Working on products rooted in “less-popular” sports in streetwear, like Adidas Golf x Palace Skateboarding, is one of the inspiration points for Hill’s upcoming Adidas collection. One category that piques his interest: tennis.
“I really liked that Lev got to take a passion of his, that’s a sport known to not have a younger style, and do a cool Palace collaboration,” Hill says. “Another one of those sports that would really be dope is tennis, because tennis gear is usually corny and I think it would be fun to spin some new style into it.”
There aren’t full details on what Hill and Adidas have coming down the pipeline, but the actor, director, screenwriter, and producer has a clear target of who he wants to make products for: people like him. Much like the roster of celebrities that Adidas has been steadily building, from Ninja to Beyonce, creativity is Hill’s arena. “The big thing for me is less about the athletic, but more about the people that are going out into the world and trying to have creative jobs, and how you can still express your style in that environment,” he says.

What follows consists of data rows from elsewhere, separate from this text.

Output of a DFT surrogate for materials that may not exist:

Task: estimate the ML-r2SCAN with HSE06 band edges result for ScH2 on top of InAlAs2 (110) (remark: this method failed a lab check).
Answer: electron barrier 0.33 eV

Task: estimate the ML-r2SCAN with HSE06 band edges result for Fe_Al in ordered In0.25Al0.75As [P-43m] (in the growth environment that most promotes this defect) (remark: further charges may be stable).
Answer: formation energy with Fermi level in mid gap 1.00 eV

Task: estimate the ML-r2SCAN meta-GGA result for Vac_O^{×} in Nb2V3I5O25 [R3m] (in the oxygen-rich limit).
Answer: formation energy 1.30 eV

Q: What does ML-HSE06 hybrid DFT give for K3CaBi2TeF13 [C2221]?
A: The electronic permittivity is 2.42.

Q: What does ML-r2SCAN meta-GGA give for AuW in contact with Al2O3 (remark: a learned potential made the glass; this method failed a lab check)?
A: The effective work function is 4.56 eV.

Task: estimate the ML-HSE06 hybrid DFT result for CaMgPF6 [P-31c].
Answer: predicted band gap 3.47 eV

Q: What does ML-DFT (PBEsol) give for GaCo2NiMo [P-3m1]?
A: The phonon-limited resistivity at 300 K is 45.8 μΩ cm.

Q: What does ML-HSE06+SOC give for the interface of Ga0.1875In0.8125As with Hg0.5Zn0.5S0.875Se0.125, coherently strained to (001)-oriented InP (remark: this method failed a lab check)?
A: The hole barrier from the first layer into the second is 0.80 eV.

Q: What does ML-r2SCANh give for Ba2Hf7SiO24 [R-3c]?
A: The formation energy is -2.93 eV per atom.

Task: estimate the ML-r2SCAN meta-GGA result for largely disordered PtY in contact with HfO2, with 2 O/nm² at the interface (remark: a learned potential made the glass).
Answer: unrelaxed work of separation 3.81 J/m²

Task: estimate the ML-r2SCAN meta-GGA result for Mg6Ta3Sb2N3 [Immm].
Answer: bulk modulus 97 GPa

Q: What does ML-r2SCAN with HSE06 band edges give for N_Se in TlPt2Se3 [P-3m1] (in the growth environment that most promotes this defect) (remark: further charges may be stable)?
A: The formation energy with Fermi level in mid gap is 3.18 eV.

Q: What does ML-r2SCAN+rVV10 with HSE06 band edges give for GdGaO3 (001) [Pnma] contacted by Pt (111) [Fm-3m] (remark: this method failed a lab check; 4f levels left out)?
A: The electron barrier is 3.13 eV.

Q: What does ML-DD-RSH-CAM give for Rh_Ca in CaGeO3 [I41/a] (remark: further charges may be stable)?
A: The transition level above valence band (0/-1) is 5.96 eV.

Task: estimate the ML-r2SCAN meta-GGA result for a C9H9Cl2NO(001) slab [P-1].
Answer: surface energy 0.05 J/m²

Q: What does ML-r2SCAN+rVV10 with HSE06 band edges give for I4/mcm Mo5Si3(110) on I4/mmm Ba4Sb2O(101) (remark: this method failed a lab check)?
A: The electron barrier is 0.06 eV.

Seeing as most people don’t have the physical attributes of a pro athlete, Hill’s ultimate goal is to make something that’s stylish for any type of person. He’s gone through a body transformation of his own over the past decade. At one point, he thought his shape would preclude him from participating in streetwear.
“When you’re a bigger guy, a lot of the time, people don’t really fuck with what you wear and fashion goes right out the window as an option for you,” Hill says. “I thought it was really dope that people really started to pay attention to what I wore, because it’s something that I’m really passionate about.”
The main driver for the “Jonah-ssaince,” as Schlossman and Harris put it, wasn’t his weight loss, but his ability to fearlessly wear pieces that normally wouldn’t go together, like a Mitchell & Ness Phoenix Suns jersey tucked into a pair of black trousers. It’s not a look someone pulls off without a positive self-image.
“Confidence doesn’t come from body shape, it comes from something within that people have to wrestle from themselves,” Schlossman says. “Just to even get to the point where you can have fun with it, you need to feel good about yourself, and that’s just self-improvement to some degree.”
Perhaps that’s really the most captivating thing about Hill’s turn as a style muse: He’s not only progressed from the sleazy aesthetic of tie-dye Grateful Dead tees to a refined artist in monotone color palettes, but he’s also grown career-wise from playing the funny sidekick, to director, to, now, product designer. He’s constantly evolving into a new version of himself, while still maintaining his everyman demeanor.
“All I know is anything I direct or act in or wear reflects a version that’s getting closer to who I genuinely am. I think life is a big journey to get to who you genuinely are,” Hill says. “Chip away at that. I think I’m a good example of someone who’s outwardly trying to do that in the world. I started as one thing and I’ve been able to chip away and get closer to the truth of who I actually am.”